Practicing such compassion is necessary when creating a culture of high trust and positive accountability.
COMPASSION FOR OTHERS
It's easy to confuse compassionate behaviors with just being nice, letting things slide, or softening expectations. But this isn't compassionate leadership. When doubt or a lack of confidence seeps into the mind, whether personally or professionally, we falsely assume that avoiding problems may help soothe the tension. We also tend to catastrophize and think failure will result in the worst outcome. In reality, this isn't the case.
Compassion comes from leading people toward commitments. This commitment is another critical distinction between empathy and compassion. Compassion becomes the "how" of accountability. When a fear of failure is present, empathy seeks to feel the fear, whereas compassion looks toward action beyond fear. Compassion for the people around you begins with a heightened understanding and a willingness to practice a holistic, people-focused view of leadership.

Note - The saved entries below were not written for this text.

First-principles data

We ran HSE06 on the cubic zinc telluride (110) surface (10.9 Å thick film) and found that its CBM depth below vacuum is 3.22 eV. Experiment gives ZnTe (cubic, F-43m) an electron affinity of 3.5 eV.
When the neutral hydrogen interstitial ($\mathrm{H_{i}}$) in fcc aluminum (vs. pure elements, 27 atoms/cell) is calculated with PBE+D3(BJ) (remark: doubtful: it includes the strain energy of another functional's geometry), the formation enthalpy is 0.68 eV.
We ran PBEsol on PtAg3 [Pm-3m] and found that its density of states within about 0.2 eV of the Fermi energy is 0.296 states/eV per atom and its Fermi velocity averaged over the Fermi surface is 8.230 10⁵ m/s.
When Bi$_2$Sb$_6$SeS$_5$Te$_6$ [Pm] is calculated with LDA, the E$_{mix}$ (ref. BiSb$_3$Se$_3$Te$_3$ and BiSb$_3$S$_3$Te$_3$, both R3m) is -1.465 meV/atom.
We ran HSE06 on an isolated sheet of ordered InSe$_{0.5}$S$_{0.5}$ [R3m] (N = 4 layers) (remark: doubtful) and found that its ionization potential is 5.95 eV.
We ran rVV10 on an isolated sheet of VSnS$_4$ [C2/m] (layer count 1) (remark: doubtful: the cells may differ in a second way, such as a distortion that only some of them made, so their differences needn't come from the stated change) and found that its vacuum work function is 6.19 eV.
When the (001) surface of rutile TiO2 [P42/mnm] (8.9 Å film) is calculated with PET-MAD-S 1.6 (machine-learned potential), the surface energy per unit area is 1.40 J/m^2. In experiments on TiO2 (rutile, P42/mnm), the mean surface energy is 2.2 J/m² (calorimetry).
When the (11-20) surface of MgSnN2 [P3m1] (5.1 Å film) is calculated with LAK, the ionization potential is 5.35 eV.
When the Ni$_2$TlS$_2$ (101) surface [I4/mmm] (3.6 Å thick film) is calculated with LDA, the surface energy per unit area is 0.64 J/m^2.
We ran PBE on In$_5$GaAsN$_5$ [Cm] and found that its cell volume per atom is 17.1 Å³ per atom.
We ran PET-MAD-S 1.6+D3(BJ) (machine-learned potential) on Ba3SrF8 [Pm-3m] and found that its cell volume per atom is 18.7 Å³ per atom.
When the (0001) surface of WSn2 [P6222] (10.0 Å film) is calculated with PBEsol (remark: doubtful: it includes the strain energy of another functional's geometry), the surface energy per unit area is 1.15 J/m^2.
We ran PET-MAD-S 1.6 (machine-learned potential) on Ta$_2$NbC$_3$ [P-3m1] and found that its wavenumber of the lowest-lying optical phonon at the Brillouin zone centre (negative if imaginary) is 83.35 cm⁻¹.
We ran PET-OMAD-S (machine-learned potential) on ScTaB$_2$ [Pmn2$_1$] (remark: without LO-TO splitting) and found that its maximum zone-center phonon frequency (no LO-TO splitting) is 687 cm⁻¹.
When the CsFe$_2$As$_2$ (101) surface [I4/mmm] (3.6 Å thick film) is calculated with MACE-MPA-0 (machine-learned potential), the surface energy per unit area is 0.74 J/m^2.
We ran LDA on an isolated sheet of cadmium chloride [R-3m] (N = 4 layers) and found that its CBM depth below vacuum is 4.41 eV.
When MgCd$_4$ZnS$_6$ [Pm] is calculated with LDA, the average distance d$_{avg}$ from S to the 4 nearest atoms is 2.455 Å.
We ran PBE on ordered Cd$_{0.6}$Hg$_{0.4}$Te [R3m] and found that its compression modulus is 35 GPa.
We ran PBE on an indium dopant on a germanium site (InGe) in ordered CoGe$_{0.25}$Si$_{0.75}$ [R3] (1 in every 4 substituted) and found that its ΔE$_{sub}$ is 1.58 eV.
When the zirconium carbosulfide MAX phase (11-20) surface [P6$_3$/mmc] (3.4 Å thick film) is calculated with PBE, the average nearest-neighbour interatomic distance is 2.265 Å, the film thickness (nucleus to nucleus) is 2.908 Å and the minimum distance between any two atoms is 2.149 Å.
When LiZnPTe$_3$Se [P1] is calculated with PBEsol (remark: doubtful: the cells may differ in a second way, such as a distortion that only some of them made, so their differences needn't come from the stated change), the electron effective mass is 0.85 mₑ.
When a neutral tungsten monovacancy (VW) (next to 2 Mo and 6 W) in ordered W$_{0.5}$Mo$_{0.5}$ [C2/m] (24-atom host supercell, Mo-rich regime) is calculated with r²SCAN+SOC (remark: doubtful: it includes the strain energy of another functional's geometry), the formation enthalpy is 3.53 eV.
When BaAl2Si2 [Pnma] is calculated with PBE, the density of states within about 0.4 eV of the Fermi energy is 0.134 states/eV per atom.
We ran optB88-vdW on platinum on a lattice site (PtPd) in palladium [Fm-3m] (1 in every 27 substituted) (remark: doubtful: it includes the strain energy of another functional's geometry) and found that its ΔE$_{sub}$ is -0.10 eV.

First-principles data

Crystal & Symmetry & Case & Method & Remark & Result & expt. \\
\hline
Hf2Pt2GaBi & I-42d & - & r2SCAN+D3(BJ)-ATM & - & calculated E_g 0.96 eV & - \\
Co2Pt2Cu5 & Imm2 & - & MACE-MPA-0 (machine-learned potential) & - & bulk elastic modulus 161 GPa & - \\
ordered NpOI0.5Br0.5 & Imma & - & rev-vdW-DF2 & doubtful & DOS within ~0.4 eV of E_F 1.807 states/eV per atom; degree of spin polarisation around E_F 99.91 % & - \\
Si4CSn3 & Cm & - & PBEsol & doubtful & DOS within ~0.4 eV of E_F 0.308 states/eV per atom & - \\
V4Cr5 & I4/mmm & (110) surface, 6.1 Å film & HSE06 & - & DOS within ~0.2 eV of E_F 0.777 states/eV per atom & - \\
Nb4AlC3 MAX phase & - & Cd substitutional on Al, 25% Cd & PBEsol & - & DOS within ~0.4 eV of E_F 0.306 states/eV per atom & - \\
FeRh2Co & I-4m2 & (100) face, 5.5 Å film & HSE06 & doubtful: it includes the strain energy of another functional's geometry & surface energy γ 2.02 J m-2 & - \\
La7Ir3 & P63mc & neutral La vacancy (site 1 of 3), 40-atom cell & PBEsol & - & DOS within ~0.4 eV of E_F 1.048 states/eV per atom & - \\
Pd5CuAs & P4/mmm & Al substituting for As, 1 in 4 & HSE06 & - & substitutional energy -0.45 eV & - \\
BaNb2O6 (barium metaniobate) & Pbam & (100) face, 6.1 Å film & HSE06 & - & surface energy γ 0.74 J m-2 & - \\
ordered Ga0.5Al0.5P0.125As0.875 & R3 & - & r2SCAN & - & unit cell dimension a 9.800 Å; lattice parameter c 12.01 Å & - \\
Zr3Ir2RhIn3 & P-62m & - & r2SCAN+SOC & - & calculated E_g 0.00 eV & - \\
RaAgSF & P4/nmm & - & optB88-vdW & - & calculated widest band gap in the vicinity of the Fermi level 1.209 eV; calculated ε(lowest unoccupied) − ε(highest occupied) 1.209 eV & - \\
2H-YCuO2 & - & - & DD-r2SCANH & - & calculated widest band gap in the vicinity of the Fermi level 4.524 eV; calculated ε(lowest unoccupied) − ε(highest occupied) 4.524 eV & YCuO2 (phase not stated): optical gap 3.5 eV \\
Cu3Sn & Pm-3m & - & r2SCAN & - & heat of formation 0.07 eV per atom & Cu3Sn (orthorhombic Cu3Ti type, Pmmn): formation enthalpy -32.8 kJ/mol \\
Na2GeS3 & P21/c & - & r2SCAN & - & calculated widest band gap in the vicinity of the Fermi level 3.050 eV; calculated ε(lowest unoccupied) − ε(highest occupied) 3.050 eV & - \\
CrZrTaC3 & Imm2 & (010) face, 4.5 Å film & HSEsol & - & workfunction 3.63 eV & - \\
ordered Ga0.4Al0.6P0.5Sb0.5 & P1 & neutral missing Sb atom (site 3 of 5), 40-atom cell, from the pure elements & PBEsol & - & formation energy 2.87 eV & - \\
TaAs (tantalum arsenide) & P63/mmc & - & r2SCAN+SOC & - & DOS within ~0.2 eV of E_F 0.236 states/eV per atom; ⟨v_F⟩ 3.240 10⁵ m/s & - \\
Ca2PtP & Amm2 & (010) face, 4.3 Å film & LDA & - & calculated E_g 0.00 eV & - \\
RbAuSeS2 & C2/c & - & PET-MAD-S 1.6+D3(BJ) (machine-learned potential) & - & volume 27.5 Å³/atom & - \\
Sr2Pt4NiGe3 & P-4m2 & neutral Ni antisite on the Pt site (site 3 of 3), 30-atom cell & PBEsol & - & DOS within ~0.4 eV of E_F 0.708 states/eV per atom & - \\
PtCu6 & R-3m & - & optB88-vdW & - & DOS within ~0.2 eV of E_F 0.300 states/eV per atom & - \\
Sn2Si5Ge7 & P1 & neutral missing Ge atom (site 7 of 7), 28-atom cell, from the pure elements & r2SCAN+rVV10 & - & formation energy 2.31 eV & - \\
GaN (gallium nitride) & P42/mnm & neutral missing Ga atom, 32-atom cell, Ga-rich & HSE06 & doubtful: it includes the strain energy of another functional's geometry & formation energy 7.76 eV & - \\
LaIrNi2 & R3m & (11-20) face, 6.3 Å film & HISS+SOC & doubtful: it includes the strain energy of another functional's geometry & surface energy γ 1.69 J m-2 & - \\
ordered Mg0.125Cd0.125Zn0.75O & P3m1 & neutral Mg antisite on the Zn site (site 1 of 2), 32-atom cell, from the pure elements & r2SCAN & - & formation energy -2.46 eV & - \\
Sr2PtI & P21/m & - & PBEsol & - & min. optical phonon freq. at Γ (imag. as negative) 47.53 cm^-1 & - \\
Sr3V2O5H2 & Immm & - & r2SCAN & not the ground state & unit cell dimension a 3.656 Å; lattice parameter b 3.884 Å; lattice parameter c 20.80 Å & - \\
FeSi2 & Cmce & Hf substituting for Fe (site 2 of 2), 1 in 16 & PBEsol & - & substitutional energy 3.35 eV & - \\
AgCdGaTe3 & Cm & - & HSE06 & - & heat of formation -0.45 eV per atom & - \\
YZr2N3 & I4/mmm & C substitutional on N (next to 1 Y and 5 Zr), 1 in 15 & r2SCAN & - & DOS within ~0.4 eV of E_F 0.238 states/eV per atom & - \\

Calculated properties

We ran r2SCAN on Mg2Nb3W5 [P4/nmm] and found that its computed energy band gap is 0.00 eV. We ran r2SCAN+rVV10 on trigonal MgSb2Te4 [P-3m1] and found that its bulk elastic modulus is 30 GPa. When tetragonal CuZn2GaS4 [I-4] (non-spin-polarized) is calculated with r2SCAN+rVV10, the computed energy band gap is 1.66 eV. When monoclinic Ti5V2N8 [C2/m] (double counting: following, bands: r2scan, kelvin: 600) is calculated with r2SCAN+DMFT at 600 K, paramagnetic, the band gap of the paramagnetic state from DMFT is 0.0 eV. When the (112) surface of ErCoO3 [Pnma] (no spin) is calculated with r2SCAN+rVV10, the surface energy σ is 2.13 J/m2. When AgPtAuO2 [C2/m] is calculated with r2SCAN, the volumetric mass density is 13.03 g/cc, the cohesive energy is 3.90 eV per atom and the DOS(E_F) is 0.162 per eV per atom. When cubic VGe [P2_13] is calculated with r2SCAN+DMFT at 600 K with a fixed double counting, paramagnetic, the band gap of the paramagnetic state from DMFT is 0.0 eV, the mass enhancement m*/m from DFT+DMFT is 1.26, the Sommerfeld coefficient γ per formula unit from DMFT is 2.8 mJ/(mol K²), the DMFT instantaneous local magnetic moment is 1.86 Bohr magnetons and the long-time μ_loc (DMFT) is 0.17 Bohr magnetons. We ran r2SCAN on orthorhombic LiMn4Pt3 [Pmmm] and found that its net magnetic moment μ is 0.00 μB/atom. We ran r2SCAN on orthorhombic Cu7Sn [Pmmn] (non-spin-polarized) and found that its volumetric mass density is 9.18 g/cc, its cohesive energy is 3.78 eV per atom and its DOS(E_F) is 0.289 per eV per atom. When hexagonal FrHgSb [P6_3/mmc] is calculated with r2SCAN+rVV10, the net magnetic moment μ is 0.00 μB/atom. We ran r2SCAN on orthorhombic Mn5FeAl3B6 [Amm2] and found that its enthalpy of formation is -0.39 eV per atom. When rhombohedral Li3C2I [R3m] is calculated with diffusion Monte Carlo on cohesion (with LDA's fixed nodes), the atomisation energy per atom calculated with diffusion QMC is 3.99 eV per atom. When Ag2NiCrF7 weberite is calculated with r2SCAN+U, the bulk elastic modulus is 88 GPa. We ran r2SCAN+U on trigonal Na2BaMn(PO4)2 [P-3m1] and found that its largest site-resolved magnetic moment is 4.27 Bohr magnetons, its net magnetization is 0.00 T and its energy of the lowest non-ferromagnetic order relative to the ferromagnetic state is -2 meV per magnetic atom. When ZrB3 [C2/m] is calculated with a learned potential, on a structure that the potential relaxed and DFT didn't, the mean atomic volume of the structure optimised with a machine-learned potential and not with DFT is 9.33 Å³/atom, the formation energy from a machine-learning potential on its own relaxed structure without DFT relaxation is -0.693 eV per atom and the ΔE_MLIP vs. competing phases (MLIP-relaxed, not DFT-relaxed) is 116 meV/atom. We ran r2SCAN+rVV10 on monoclinic SnSi2O5 [C2] and found that its cell volume per atom is 13.6 Å³/atom. When monoclinic NiTiSiO5 [C2/m] is calculated with r2SCAN+U, the largest site-resolved magnetic moment is 1.70 Bohr magnetons, the net magnetization is 0.00 T and the energy of the lowest non-ferromagnetic order relative to the ferromagnetic state is -2 meV per magnetic atom. We ran QSGW on RbK2P [Fm-3m] and found that its computed energy band gap is 2.68 eV. When rhombohedral ZrTa2C2 [R-3m] is calculated with r2SCAN, the volumetric mass density is 11.77 g/cc, the energy above the lowest-energy combination of other phases is 96 meV/atom, the cohesive energy is 8.09 eV per atom and the DOS(E_F) is 0.30 per eV per atom. We ran r2SCAN+U on tetragonal Fe8Ti3O16 [I-42d] and found that its volumetric mass density is 4.56 g/cc and its energy above the lowest-energy combination of other phases is 118 meV/atom. We ran r2SCAN+U on rhombohedral BiMnO3 [R3] and found that its largest site-resolved magnetic moment is 3.84 Bohr magnetons, its net magnetization is 0.75 T, its absolute spin polarisation at the Fermi level is 100 % and its energy of the lowest non-ferromagnetic order relative to the ferromagnetic state is 86 meV per magnetic atom. As measured, BiMnO3 (monoclinic perovskite, C2) has an ordered moment of 3.2 μB (for Mn, 20 K, neutron powder diffraction). As measured, BiMnO3 (phase not stated) has a saturation moment per atom of 0.72 μB (polycrystal, bulk). When cubic TiCoRhIn [F-43m] (double counting: fixed, bands: r2scan, kelvin: 600) is calculated with r2SCAN+DMFT at 600 K with a fixed double counting, paramagnetic, the band gap of the paramagnetic state from DMFT is 0.0 eV, the maximum persistent local magnetic moment along one axis in the paramagnetic state (DMFT) is 0.65 Bohr magnetons and the largest instantaneous local magnetic moment along one axis from DMFT is 1.53 Bohr magnetons. When HfV2O5 [P21/c] is calculated with r2SCAN+U+rVV10 (remark: the magnetic order is undecided), the largest site-resolved magnetic moment is 1.45 Bohr magnetons, the net magnetization is 0.00 T and the energy of the lowest non-ferromagnetic order relative to the ferromagnetic state is -14 meV per magnetic atom. We ran r2SCAN on trigonal CaIr3 [P3m1] and found that its cell volume per atom is 17.1 Å³/atom.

The best compassionate leaders are honest, vulnerable, and transparent. They are willing to take action. They are intellectually humble and seek out the perspective of others. Compassion and humility have a lot in common, actually. In a sense, they cannot live without one another. They are willing to live in the tension and help their team move toward their best selves. The key to compassion is in the psychological safety of the workplace. It requires buy-in from the group and strong self-leadership.
COMPASSION FOR YOURSELF
Often, we’re our own worst critic. When we feel anxious or frustrated, we talk to ourselves more harshly than we’d find acceptable by anyone else. I blew that presentation. Everyone on my team has such strong technical skills; I can’t follow the conversation. My kiddo is going to be so mad at me for working late again. We wrongly assume that criticism will motivate us to do better. We become even more of a perfectionist than usual. Instead of talking to ourselves with self-compassion, we raise our standards for our behavior as a defense against our feelings of doubt, anxiety, or frustration. (Alice Boyes)
Finding room for self-compassion is difficult. Often, we're much harder on ourselves than anyone else would be. To adequately learn from failure, we all need a little bit of self-compassion because it shifts the burden of shame by making failure a catalyst for change rather than a paralysis agent. Self-compassion paves the way for meaningful personal growth.
When we act as judge, jury, and executioner for every action that we make, there is no room for collaboration. There is no room to hear the value that we bring to others. It isn't just about productivity; it is about opening the door to new perspectives, to see past the constraints of your mind. Inspiring teams to work together combines self-compassion with social compassion that fosters feedback that doesn't lead to shame and results in a profound change.
Compassion grows as it's used. It may be difficult at first; silencing your mental critic is a daily commitment, but I believe it gets easier over time. Eventually, your first response may start becoming less harsh and more graceful, not only toward others but toward yourself as well. This pursuit is worthwhile.